The misgivings of virtual citizens

The part I hated the most about not being in India, was being a part of this group of "virtual citizens". It was a group of people with a lot of concern for India and India's development, expressing it constantly on social networking websites. We witnessed a lot of  "middle class" revolutions in the past five years, the most prominent was the agitation against corruption led by Anna Hazare (calculated and controlled by Arvind Kejriwal). As this revolution degenerated into the chaotic Aam Aadmi Party, it left me wondering if this chaos truly represents the confused supporters of the movement, all the Facebook tigers, spread into different corners of the world and trying to be passionately Indian.

They are the kind of people we really do need back home.
They read a lot. So they have a lot to say in an argument. They instigate debates by posting their political opinion online and then spend a lot of their productive work time in replying to the comments. It is as if they know their country better than people who queue up to exercise their right to vote. And even if close to a billion people bring a leader into power, somehow it is not the right choice, because they didn't make it. They are outraged that the governments that they want to see in power are never elected by the nation. Sometimes, when they actually agree with the ballot, they spend a lot of time justifying the outcome to their opponents. But all of them, however well read and  well established they are, are still virtual citizens who do not vote. I wrote a similar post during my "NRI days". I have done all of this. Towards the end of my stay, I was left with a debilitating sense of hopelessness. Trapped in an eddy of labels and name calling -- radical Hindu, pseudo-liberal, pseudo-secular, communal, left-leaning, newspaper bias, cronyism, nepotism and many others.

Although voting in Loksabha elections 2014 did give me a sense of purpose and usefulness, I have come to realize a much harsher reality. That virtual citizens, with their extremely loud media presence, are still a fractional minority in this giant exercise of voting in a new Prime Minister. The overwhelming majority still, are the people who are voting for concrete roads, water & electricity. Women voting to stop their daily hikes to get clean water for their family, and people who are eager to get out of debt and poverty. We are still not done solving farmers' problems, we are still not finished with the exploitation of the poor by money lenders. We still struggle with educating girls and providing them with better (and safe) sanitation, provided they make it into this world dodging the illegal use of ultrasounds. 

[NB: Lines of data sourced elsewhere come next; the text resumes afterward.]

Computed values

B3LYP-D4/C-PCM with no outer waters predicts that [MoO2(H2PO4)2(OH)(H2O)]⁻ dissolved in water (distorted octahedral, singlet, ligand bound by 2 phosphoryl O, protonated at phosphoryl O ×4; ligand, in any protonation state: phosphate) has an O–H bond length for the most positively charged H of 0.973 Å, a ZPE of 320.2 kJ mol⁻¹ and a Mo coordination number of 6. LAK gives alpha-Ti in P63/mmc (remark: not checked against measurements; the lattice has imaginary phonons at 295 K in one or more functionals) a total Fermi surface area, summed over both spins of 24.9 Å⁻², an average Fermi velocity of 3.87 ×10⁵ m/s and a density of states at the Fermi level of 0.722 states/(eV atom). DD-RSH-CAM predicts that a S substitutional in cubic diamond (C) has a most positive stable charge of 2 e and a lower limit of the stable charge states of -1 e. transition-state theory with Eckart tunneling on PW6B95-D3(BJ)//ωB97X-D3(BJ) gives the abstraction reaction SiH2Cl2 + H → SiHCl2 + H2 in the gas phase a log₁₀ of the rate coefficient in cm³ molecule⁻¹ s⁻¹ at 100 °C in the high-pressure limit of -11.1, a log₁₀ of the rate coefficient in cm³ molecule⁻¹ s⁻¹ at 200 °C in the high-pressure limit of -10.8, a log₁₀ of the rate coefficient in cm³ molecule⁻¹ s⁻¹ at 300 °C in the high-pressure limit of -10.6 and a log₁₀ of the rate coefficient in cm³ molecule⁻¹ s⁻¹ at 400 °C in the high-pressure limit of -10.5. DFT (r2SCAN) predicts that a stack of Al2O3 on Ga-terminated GaAs(001) (interface 1, the upper cation-terminated (001) face of GaAs against Al2O3) (remark: one small model of the interface; the same calculation in HSE06 missed its lab check) has a VBO, GaAs relative to a-Al2O3, Ev(GaAs) − Ev(a-Al2O3) of 2.14 eV and an electron barrier height from the GaAs CBM to the amorphous Al2O3 CBM of 1.38 eV. r²SCAN+rVV10 predicts that Cl2 adsorbed on α-cristobalite SiO2(101) with 4.9 single silanols per nm² (coverage 0.61 per nm², intact) has a net QTAIM charge of the adsorbate of -0.02 e and a vacuum-level change caused by the adsorbate of -0.08 eV. RPBE//rev-vdW-DF2 gives the reaction CHC* → CH* + C* on Si-terminated C54-TiSi2(111) (remark: not checked against measurements; the surface itself rearranges) a ΔEr (each adsorbed species calculated separately) of -0.24 eV. r²SCAN-D4//ωB97X-D3(BJ) gives the gas-phase dissociative electron attachment e⁻ + SiHMe(OEt)2 → SiH(OEt)2 + CH3⁻ (remark: not checked against measurements) a 0 K thermochemical threshold energy of 3.84 eV. DFT (r2SCAN) gives Cu in Fm-3m (in shear on (110) along [001], other stresses relaxed) (remark: this method missed its lab check; in r2SCAN an instability sets in before the peak) an ideal shear strength (first maximum of the true stress) of 16.4 GPa and a theoretical strength as a fraction of the shear modulus (τth/μ) of 0.178. B3LYP-D4/C-PCM predicts that the second intermediate in the aqueous cleavage of the Si-O bond of Si(OH)F2-OH by F⁻ (3 further explicit waters, etchant at 1 mol/L, associative path; at this point: adduct) has a length of the Si–O bond to the leaving group of 1.743 Å. LAK + Boltzmann transport with a constant mean free path gives face-centered cubic Ba (r2SCAN structure) (remark: the same calculation in r2SCAN missed its lab check; the lattice has imaginary phonons at 295 K in one or more functionals) a nH(295 K) from the magnitude of the mean Hall coefficient of 0.0784 ×10²² cm⁻³ and a Hall mobility at 295 K normalized to a 1 nm mean free path of 10.6 cm2/V·s. r²SCAN+rVV10 predicts that HCOOH adsorbed on AlN(0001), with NH2 on three in four of the top Al atoms and NH3 on the rest (coverage 1.00 per nm², intact) (remark: not checked against measurements; the slab has an unscreened polarization field; at best metastable, as a reacted form is lower in r2SCAN+rVV10) has an Ead (negative values indicate attraction to the surface) of -0.64 eV. DD-RSH-CAM gives a H interstitial defect in ferroelectric LiNbO3 (remark: a lower state may be missing; not checked against measurements) a most positive stable charge of 1 e. r²SCAN+rVV10 gives the etch step (*Ge)2(*GeBr)GeBr + HBr(g) → (*Ge)2GeBr2 + *GeHBr (HBr breaking the Ge-Ge dimer bond) on Ge(100)-2×1 with the dangling bond of every dimer atom saturated by one Br (1.28 nm² cell) (remark: its k-points omit Γ, so the gap may be too wide) a vacuum-referenced highest occupied eigenvalue of the slab prior to the step of -6.04 eV and a lowest unoccupied orbital energy of the initial slab on the absolute vacuum scale of -4.78 eV. r²SCAN+rVV10 predicts that wurtzite AlN with 16.7% Cr on the cation sublattice (stress-free, one quasi-random Al40Cr8N48 cell, single domain) (remark: not checked against measurements; the gap is narrow, which makes responses unsure) has an e33 of 1.65 C/m2, an e31 of -0.50 C/m2, an e15 of -0.16 C/m2 and an effective piezoelectric stress coefficient e31,f of a clamped film of -1.28 C/m2. r²SCAN-D4//ωB97X-D3(BJ) predicts that the gas-phase DEA pathway of Ir(OH)3 with Ir(OH)2⁻ as the ionic fragment and OH as the neutral fragment (remark: not checked against measurements) has a 0 K thermochemical threshold energy of 1.58 eV. DFT (r2SCAN) gives non-defect O atom near the interface of a-InGa3Zn2O8 with an a-HfO2 overlayer (4.1 Å into the amorphous InGa3Zn2O8 from interface 1, total charge +1, reaction: O-H → H on another O, sought towards the channel's middle) (remark: one path at one site in one model; not checked against measurements) a forward energy barrier of 0.28 eV, a barrier height for the reverse reaction of 0.10 eV and an EFS − EIS of 0.18 eV. transition-state theory on RPBE with r²SCAN+rVV10's prefactor gives an isolated Co adatom on the bare TiC(100) surface (remark: the same calculation in r2SCAN+rVV10 missed its lab check on barriers) a surface-diffusion hop rate per path, lowest-barrier direction, 25 °C of 5.3e+08 s⁻¹, a surface-diffusion hop rate per path, lowest-barrier direction, 100 °C of 3.3e+09 s⁻¹, a surface-diffusion hop rate per path, lowest-barrier direction, 250 °C of 2.6e+10 s⁻¹ and a surface-diffusion hop rate per path, lowest-barrier direction, 400 °C of 8.2e+10 s⁻¹. HISS predicts that Ge on Zr's site in monoclinic ZrO2 in P21/c (net spin 1 μB at charge -1 and 0 μB at charge -2) (remark: one charge is never the lowest (negative U); such values missed their lab check) has a Franck–Condon relaxation energy in charge state -1 after a vertical transition from charge state -2 of 1.29 eV, a Huang–Rhys factor in charge state -1, starting from the geometry of charge state -2 of 23, an accepting-mode phonon energy ħΩ for charge state -1, along the -1/-2 configuration coordinate of 52 meV, a Franck–Condon relaxation energy in charge state -2 after a vertical transition from charge state -1 of 1.24 eV, a Huang–Rhys factor in charge state -2, starting from the geometry of charge state -1 of 24 and an accepting-mode phonon energy ħΩ for charge state -2, along the -1/-2 configuration coordinate of 47 meV. r²SCAN+rVV10 predicts that a surface W atom (bonded to 10 W, and to F of the adsorbate; level with the adsorbate-free surface's top heavy atom; one of 4 alike) beside reacted XeF2 (split into Xe (on W) and 2 × F (on W)) on adsorbate-free W(110) (coverage 0.88 per nm²) (remark: other products may be lower) has a shortest W–W bond length of 2.67 Å, a W-W bond length (max) of 3.33 Å and an interatomic distance of the W-F bond (substrate to adsorbate) of 2.12 Å. ωB97M-V//ωB97X-D3(BJ) gives Cl-atom loss on electron ionization of gaseous MnCl(CO) (products: Mn(CO)⁺ + Cl + 2 e⁻) (remark: not checked against measurements) a 0 K thermochemical threshold energy of 11.04 eV. r²SCAN+rVV10 gives a freestanding (011)-oriented HfO2 thin film 8 cation layers thick, cut from the ferroelectric orthorhombic Pca2_1 phase (polar axis c, with 3 × (O replaced by NH) on each face per 37 Å² cell) (remark: not checked against measurements) an effective coordination number CN_eff for cation plane 1, starting from the surface with positive polarization charge of 5.6, an effective coordination number CN_eff for cation plane 2, starting from the surface with positive polarization charge of 6.5, an effective coordination number CN_eff for cation plane 3, starting from the surface with positive polarization charge of 6.7, an effective coordination number CN_eff for cation plane 4, starting from the surface with positive polarization charge of 6.4, an effective coordination number CN_eff for cation plane 5, starting from the surface with positive polarization charge of 6.5 and an effective coordination number CN_eff for cation plane 6, starting from the surface with positive polarization charge of 6.6. ωB97M-V/SMD//B3LYP-D4 with 12 explicit outer waters plus a DLPNO-CCSD(T) correction found without them gives the ligand-exchange equilibrium [NbOF2(OH)2(H2O)]⁻ + HF ⇌ [NbOF3(OH)(H2O)]⁻ + H2O in water (remark: not checked against measurements, and ωB97M-V/SMD's mean absolute error on binding constants is 1.8 log units) a log Keq at 25 °C of 4.2. LAK gives the bismuth iodide Bi4I in C2/m (r2SCAN structure, axes b < c < a) (remark: without dispersion, so weakly bound layers or chains may lie too far apart) an average Fermi velocity of 4.64 ×10⁵ m/s.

Ru3Sc4Si, film, in (110) orientation,, about 9 Å thick (on the ordered crystal's own axes), with Ir for the outermost Ru by HSE03 => theoretical band gap 0.00 eV
dimagnesium silicate (space group Fddd), (001)-oriented surface, 5.4 Å film by PBEsol => theoretical band gap 3.33 eV [observed: bulk Mg2SiO4 (Pnma): optical gap = 8.4 eV (optical absorption and reflectivity)]
CsI6MnRb (space group F-43m) by HSE06 => theoretical band gap 0.00 eV
AgAu2SrZn2 (space group P-3m1) by HSE12s => theoretical band gap 0.00 eV
Ni2PtF8 (space group C2/m), (100) surface, 9.2 Å film by HISS (remark: not the ground state) => theoretical band gap 5.12 eV
Cl6CsRbSr2 (space group Cmmm) by HSE06 => theoretical band gap 6.37 eV
AlLaZn (space group Imm2), (100)-oriented surface, 6.9 Å film by r²SCAN+D4 => theoretical band gap 0.00 eV
Ag2CrCs2Te4 (space group C2/m) by r2SCAN => theoretical band gap 0.00 eV
Ge5O12Si (space group Cm) by PBEsol => theoretical band gap 3.23 eV
AuV (space group P21/m), (010)-oriented surface, 8.2 Å film by HSE06 => theoretical band gap 0.00 eV
Cu3HfZr (space group Cmcm) by LDA+SOC => theoretical band gap 0.00 eV
CuHfSc2, film, in (110) orientation,, about 9 Å thick (on the ordered crystal's own axes), with Au for the outermost Cu by HISS => theoretical band gap 0.00 eV
AlBa2GaPd6 (space group R-3), (11-20)-oriented surface, 10.0 Å film by HSE06 => theoretical band gap 0.00 eV
Ag5Cu3 (space group C2/m), (100)-oriented surface, 9.0 Å film by r2SCAN => theoretical band gap 0.00 eV
Zr2Al3 (space group P4/m), (110) surface, 14.0 Å film by HSE12s => theoretical band gap 0.00 eV
CuErGe (space group P63mc) by PBEsol+SOC => theoretical band gap 0.00 eV
Ga3N2P (space group Imm2) by r²SCAN+D3(BJ) => theoretical band gap 0.53 eV
LiLa2NbO6 (space group P21/c), (010) surface, 11.5 Å film by HISS => theoretical band gap 5.52 eV
Hf3MnZr2 (space group Cmmm) by HSE06 => theoretical band gap 0.00 eV
C2NTi6 (space group P42/mnm) by PBEsol+DMFT => theoretical band gap 0.00 eV
Al3La3Si (space group Imm2), (010)-oriented surface, 6.6 Å film by HSE12+SOC => theoretical band gap 0.00 eV
Ga2BiSb (space group P-4m2) by PBEsol => theoretical band gap 0.00 eV
Al3CuRu2 (space group P4/nmm) by HSE06 => theoretical band gap 0.00 eV
Mn2Au4Pd3 (space group C2/m) by HSE03 (remark: not the ground state) => theoretical band gap 0.00 eV
Ba2Br2HgO2 (space group C2/m), (010)-oriented surface, 8.5 Å film by HSE06 => theoretical band gap 4.44 eV
AsRuTe (space group P21/c), (001)-oriented surface, 11.7 Å film by HSE06 => theoretical band gap 0.00 eV
Ba4OP2 (space group Cmce), (110)-oriented surface, 16.2 Å film by HISS+SOC => theoretical band gap 1.62 eV
SnTe3 (space group P4/nmm), (101) surface, 8.3 Å film by HSE06 => theoretical band gap 0.00 eV
Sc6RhAs2 (space group P-62m) by HSE06 => theoretical band gap 0.00 eV
CrLiSe2 (space group P-3m1), (10-10)-oriented surface, 9.5 Å film by LDA+U (remark: doubtful: the gap is so narrow that the bands may be crossed or inverted) => theoretical band gap 0.10 eV
Al4AsInP4 (space group Imm2), (100)-oriented surface, 7.9 Å film by PBEsol => theoretical band gap 1.10 eV
GeRhY (space group Pnma) by LDA => theoretical band gap 0.00 eV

I realized how out-of-place and uprooted I was when I followed the 2012 presidential elections in the United States. I read every single Op-ed written on Romney and Obama. I watched the debates like I used to watch tennis grand slams. I understood what America was seeking as a nation. Healthcare, women's issues, budget crises and all of that! But I couldn't even play a tiny role in choosing the leader of the country of my residence. Then I realized that I am equally well informed about Indian politics, but I haven't really been a "practicing" Indian citizen for more than five years.

I don't really support Modi. I have never agreed with the BJP ideology. But when I see non-resident academics writing "open letters" to convey their apprehension over a Modi victory, it angers me. So does a country like the United States being "concerned" about the rise of a "communal" leader. I think the "War on Terror" was more communal than anything India has ever witnessed. Such condescension comes with an assumption that belonging to a developed country or having high academic credentials gives you a better judgement. But the most important quality you need, to choose your leader, is not intelligence. It is the act of being a present citizen. And if a Modi government comes to power, it would be a result of a billion present citizens queuing up to cast their votes. And in this system, being there is more useful (and respectable) than having a lot to say, from far away.